Posted to user@spark.apache.org by KhajaAsmath Mohammed <md...@gmail.com> on 2018/01/16 21:04:38 UTC
Spark Streaming not reading missed data
Hi,
Spark streaming job from kafka is not picking the messages and is always
taking the latest offsets when streaming job is stopped for 2 hours. It is
not picking up the offsets that are required to be processed from
checkpoint directory. any suggestions on how to process the old messages
too when there is shutdown or planned maintenance?

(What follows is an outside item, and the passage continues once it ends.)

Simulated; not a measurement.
{"formula": "MgFeIr2", "space_group": "P4/mmm", "property": "magnetocrystalline anisotropy and orbital moments", "method": {"name": "r²SCAN with spin–orbit coupling, by second variation with a local stand-in for r²SCAN's exchange–correlation kernel in the spins' response", "program": "dft", "known_error": "On 20 ferromagnetic metals in our tests, given their measured structures and orders, it had the measured easy direction for 15 and the anisotropy constant within a factor of two for 10, but another order can reverse its sign."}, "notes": ["These values belong to the calculated collinear order, which may well not be the real one, and another order would have others.", "Orbital moments are means over a site's atoms, within atomic spheres, in second variation, and positive where parallel to the atom's spin.", "The finest k-mesh has 23,328 points, with 44 empty bands and a smearing of 0.1 eV.", "The anisotropy is for 0 K, and includes the dipolar energy. We haven't tested the orbital moments against measurements.", "The remaining notes are on the crystal's structure and ground state.", "r²SCAN puts the magnetic metals Cr, Fe and Co too low in energy beside many of their compounds, so one that has been made can seem unstable, most of all where that element is among its competing phases.", "r²SCAN can give a metal moments that are too large, or that the real one lacks, and can choose the wrong order."], "caution": "Some of these results are doubtful; see the notes after them.", "values": {"anisotropy_constant_MJ_per_m3": -0.3, "anisotropy_energy_meV_per_magnetic_atom": -0.11, "easy_plane_at_right_angles_to": "c", "direction_is_clear_of_the_k_point_error": false, "spin_magnetisation_T": 0.88, "orbital_moments_μB": {"spins along c": {"Mg": 0.003, "Fe": 0.091, "Ir": 0.058}, "spins along [110]": {"Mg": 0.004, "Fe": 0.081, "Ir": 0.048}}}, "structure": {"cell": {"a": 3.029, "c": 6.154}, "sites": [["Mg", "1a", 0, 0, 0], ["Fe", "1b", 0, 0, 0.5], ["Ir", "2h", 0.5, 0.5, 0.2656]], "relaxed_in": "r²SCAN", "starting_structure": "a calculated one from the Alexandria database"}, "ground_state": {"method": "r²SCAN", "program": "dft", "energy_above_hull_meV_per_atom": 5, "magnetic_order": "ferromagnetic"}, "notes_on_the_results": {"notes": ["Spin–orbit coupling is added to the collinear state by second variation. In r²SCAN the spin moments within atomic spheres are Fe 3.41, Ir 0.49 μB. The magnetic atoms are taken to be those of Fe.", "The spins come out lying in the plane at right angles to c. Along c they cost 0.105 meV per magnetic atom more, so K = −0.298 MJ/m³, to within about 0.307 from the k-points and their smearing. K is too near its error, so which direction is easier isn't settled.", "In meV per magnetic atom, the energy along [110] less that along c is made of −0.004 from spin–orbit coupling in second variation and −0.101 from the dipolar fields of every atom's moment (without a sample's shape). Half the change in each element's spin–orbit energy is Mg −0.002, Fe +0.386, Ir −0.438. That splits what two elements cause together equally between them, and would add up to the first part if second order were exact.", "The anisotropy field 2|K|/M would be 0.85 T, but no field, magnetic hardness or energy product is given as a value, since K's sign isn't settled.", "The elements' parts nearly cancel, so second variation may be far off a self-consistent result.", "The remaining notes are on the crystal's structure and ground state.", "The crystal's relaxation moved far from the starting structure."]}, "run_times": {"this_property": ["r²SCAN single point with force-theorem magnetic anisotropy (4 atoms, 864 k-points, spin-polarised): 29 s on 4 vCPUs (Intel Xeon).", "r²SCAN single point with force-theorem magnetic anisotropy, 2 runs (4 atoms, 864 k-points, spin-polarised): 43 s (6,912-point k-mesh for the non-self-consistent bands) and 77 s (23,328-point k-mesh for the non-self-consistent bands) on 16 vCPUs (Intel Xeon).", "pymatgen, Ewald sums of magnetic dipoles: 1 s on 4 vCPUs (AMD EPYC).", "Together these used 34 vCPU-minutes."]}}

val topics = config.getString(Constants.Properties.KafkaTopics)
val topicsSet = topics.split(",").toSet
val kafkaParams = Map[String, String]("metadata.broker.list" ->
config.getString(Constants.Properties.KafkaBrokerList))
val sparkSession: SparkSession = runMode match {
case "local" => SparkSession.builder.config(sparkConfig).getOrCreate
case "yarn" =>
SparkSession.builder.config(sparkConfig).enableHiveSupport.getOrCreate
}
val streamingContext = new
StreamingContext(sparkSession.sparkContext,
Seconds(config.getInt(Constants.Properties.BatchInterval)))
streamingContext.checkpoint(config.getString(Constants.Properties.CheckPointDir))
val messages = KafkaUtils.createDirectStream[String, String,
StringDecoder, StringDecoder](streamingContext, kafkaParams, topicsSet)
val datapointDStream =
messages.map(_._2).map(TransformDatapoint.parseDataPointText)
lazy val sqlCont = sparkSession.sqlContext
hiveDBInstance=config.getString("hiveDBInstance")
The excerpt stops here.